This year’s Rosh Hashanah became the beginning of a challenging New Year. Approaching the middle of my third trimester with a two-year-old at home I refused to cook. I spent the Wednesday afternoon before the festivities with my feet up while blowing bubbles for my daughter. There was only one small tantrum that occurred in the kitchen when I said “chicken” and my daughter said “cookie” and then when I pulled out a cutlet there were a few kicks and screams and “cookie, cookie, cookie!” demands. Other than that, things seemed to be going my way.
We had Rosh Hashanah dinner at my mother’s house and my daughter and nephews played until they exhausted themselves and then we all went to bed. The real Rosh Hashanah tradition begins in the morning when my mother and I walk one mile to our Orthodox synagogue every year. This is purely tradition. We are not Orthodox and I have been running an interfaith household with my Mexican/Catholic partner since before our first daughter was born. But the walking to the synagogue where my father prayed and where we went to visit my grandmother as children, because she lives half a block away, is the tradition I have kept because it is most important to me. It is also important for me to share that tradition with my own daughter and the new baby girl on the way.
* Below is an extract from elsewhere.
When a neutral Nb vacancy in Nb2WSi6 in C222 (36-atom cell, from the pure elements) is calculated with HSE06 (remark: doubtful: it includes the strain energy of another functional's geometry), the defect formation enthalpy ΔHf is 3.93 eV. We ran r2SCAN on In3Al2Sb5 in R3m and found that its volume per atom is 32.8 Å³ per atom. When the (100) surface of YCoGe2 in Cmcm (4.1 Å film) is calculated with r2SCAN+rVV10, the density of states within about 0.2 eV of the Fermi energy is 0.659 states/eV per atom. When substitutional Zr on the Hf site (Zr(Hf)) in HfFe5 in F-43m (1 in 4) is calculated with PBEsol, the density of states within about 0.4 eV of the Fermi energy is 0.933 states/eV per atom, the spin polarization near the Fermi level is -24.53 %, the total spin moment ms of the cell is 40.05 μ_B and the largest local spin magnetic moment μ_spin is 2.829 μ_B. When the (10-10) facet of CaAg2In in P6_3/mmc (4.1 Å film) is calculated with r2SCAN+D4 (remark: doubtful), the vacuum work function is 3.20 eV. We ran PBEsol on substitutional N on the C site (N(C)) (next to 3 Si and 1 Ti) in NbTi2SiC4 in P3m1 (1 in 16) and found that its density of states within about 0.4 eV of the Fermi energy is 0.377 states/eV per atom. When neutral interstitial F (F(i)) in Hg2Zn2Se3Te in P-4m2 (32-atom cell, from the pure elements) is calculated with r2SCAN+D3(BJ)-ATM (remark: doubtful: it includes the strain energy of another functional's geometry), the defect formation enthalpy ΔHf is -1.92 eV. We ran PBEsol on substitutional Fe on the Al site (Fe(Al)) in Nb2WAlC2 in P6_3mc (1 in 8) (remark: doubtful) and found that its ΔE_sub is 1.23 eV. When LaGaN2 in P3_121 is calculated with HSE06, the volume per atom is 15.1 Å³ per atom. When Hf3MoRu2 in P4/mmm is calculated with MACE-MPA-0 (machine-learned potential), the Hill shear modulus is 80.63 GPa, the E_Hill is 211.7 GPa, the stiffness matrix element C11 is 348.8 GPa, the stiffness matrix element C12 is 123.7 GPa, the stiffness matrix element C13 is 107.1 GPa and the stiffness matrix element C33 is 326.9 GPa. When a neutral In vacancy (V(In)) (site 4 of 5) in In12SnBi3 in P4/mmm (32-atom cell) is calculated with r2SCAN (remark: doubtful: it relaxed to a cell whose proportions differ from the given one's by over 8%), the density of states within about 0.4 eV of the Fermi energy is 0.425 states/eV per atom. When WSSe in Pnma is calculated with rVV10, the E_f is -0.68 eV atom⁻¹. We ran B3PW91 on substitutional Se on the Te site (Se(Te)) (6-fold site) in sulphotsumoite (Bi3Te2S) (25% Se) (remark: doubtful) and found that its calculated largest Eg near the Fermi energy is 0.520 eV and its calculated E_gap (HOMO-LUMO) is 0.520 eV. When Zr2TiS2Se4 in C2/m is calculated with rVV10 (remark: doubtful: the gap is so narrow that the bands may be crossed or inverted), the calculated E_gap is 0.07 eV. When Ca4Ta4SO13 in Pmma (far pair) is calculated with MACE-MPA-0 (machine-learned potential), the pair interaction energy (negative = attractive) is 0.246 eV. Experiment gives Al2SiO5 (phase not stated) a refractive index of 1.66 (at 589 nm, orthorhombic). When Al2SiO5 in Cmcm is calculated with HSE06+BSE, the BSE refractive index at 589 nm is 1.785. We ran HSE12s+SOC on a neutral B vacancy (V(B)) (site 2 of 2) in MgTa3B8 in P6/mmm (48-atom cell) and found that its density of states within about 0.4 eV of the Fermi energy is 0.209 states/eV per atom. When a neutral Se vacancy (V(Se)) in Cr2S3Se in P3m1 (24-atom cell) is calculated with r2SCAN+rVV10 (remark: doubtful), the mean radial displacement of the defect's first coordination shell (positive outward) is 0.165 Å and the greatest distance moved by any host atom is 0.299 Å. We ran PBEsol on the (010) facet of Sc5S6 in C2/m (16.3 Å film) and found that its vacuum work function is 3.48 eV. When the (010) facet of RbCo3O6 in C2/m (16.8 Å film) is calculated with PBEsol, the density of states within about 0.2 eV of the Fermi energy is 0.565 states/eV per atom, the spin polarization near the Fermi level is -81.91 % and the largest local spin magnetic moment μ_spin is 1.793 μ_B. When the (001) facet of VAlF5 in Immm (11.3 Å film) is calculated with HSEsol, the magnetization M is 0.43 Bohr magnetons per atom. When RbCdInIBr5 in P1 is calculated with LAK (remark: doubtful: it includes the strain energy of another functional's geometry), the energy relative to the composition-weighted average of RbCdInBr6 and RbCdInI6 in their P312 forms is -1.796 meV/atom. We ran PBEsol on PdGeSe in Pca2_1 and found that its E_f is -0.46 eV atom⁻¹. When a (001) film of HfTi2Sb (about 8 Å thick (on the ordered crystal's own axes), with Ta for the outermost Ti) is calculated with PBEsol, the vacuum work function is 4.35 eV. We ran HSE06 on substitutional Nb on the Ti site (Nb(Ti)) in HfTi2B4 in Immm (1 in 10) and found that its ΔE_sub is -0.13 eV. We ran PBEsol on the (100) facet of Mg8In3 in C2/m (14.4 Å film) and found that its density of states within about 0.2 eV of the Fermi energy is 0.437 states/eV per atom. When the (101) facet of TiNb4Mo5 in P4/mmm (12.5 Å film) is calculated with PET-MAD-S 1.6 (machine-learned potential), the specific surface energy is 2.89 J/m2. We ran PET-MAD-S 1.6 (machine-learned potential) on BaHAt in P4/nmm and found that its Hill shear modulus is 12.23 GPa, its E_Hill is 30.45 GPa, its stiffness matrix element C11 is 40.90 GPa, its stiffness matrix element C12 is 12.86 GPa, its stiffness matrix element C13 is 14.68 GPa and its stiffness matrix element C33 is 21.13 GPa. We ran PBEsol on LaFe in R-3m and found that its E_f is 0.05 eV atom⁻¹. We ran r2SCAN on substitutional Pb on the Ga site (Pb(Ga)) (site 2 of 3) in Sr2PdZn3Ga4 in C222 (1 in 12) and found that its density of states within about 0.4 eV of the Fermi energy is 0.394 states/eV per atom. When CdHgZn2Sn4Sb8 in C2 is calculated with SOGGA (remark: doubtful: it includes the strain energy of another functional's geometry), the energy relative to the composition-weighted average of HgZnSn2Sb4 and CdZnSn2Sb4 in their Ama2 forms is 0.213 meV/atom. We ran HSE06 on the (10-10) facet of Mg3La3Au2In in P-62m (13.1 Å film) and found that its calculated E_gap is 0.00 eV.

It was so humid for our walk in the morning that my mother and I had to stop every few blocks. (At 72, my mother is in better shape than her pregnant daughter.) We huffed and puffed and made it in time to hear the shofar, the traditional ram’s horn that the rabbi blows into every year. And every year he says the same thing—that no one can hear the shofar in the streets without trembling. I always tremble when he says this because it is such a unique image and I imagine the olden days when perhaps this was true.
It is always the walk to synagogue with my mother that matters on the High Holy Day. Of course we pray and we listen to the rabbi’s sermon, but when we walk, we share memories. We wonder and are in awe of how we both made it so far with so much heartache. We look at my daughter and marvel how a baby so Jewish and so Catholic at the same time can be so blessed.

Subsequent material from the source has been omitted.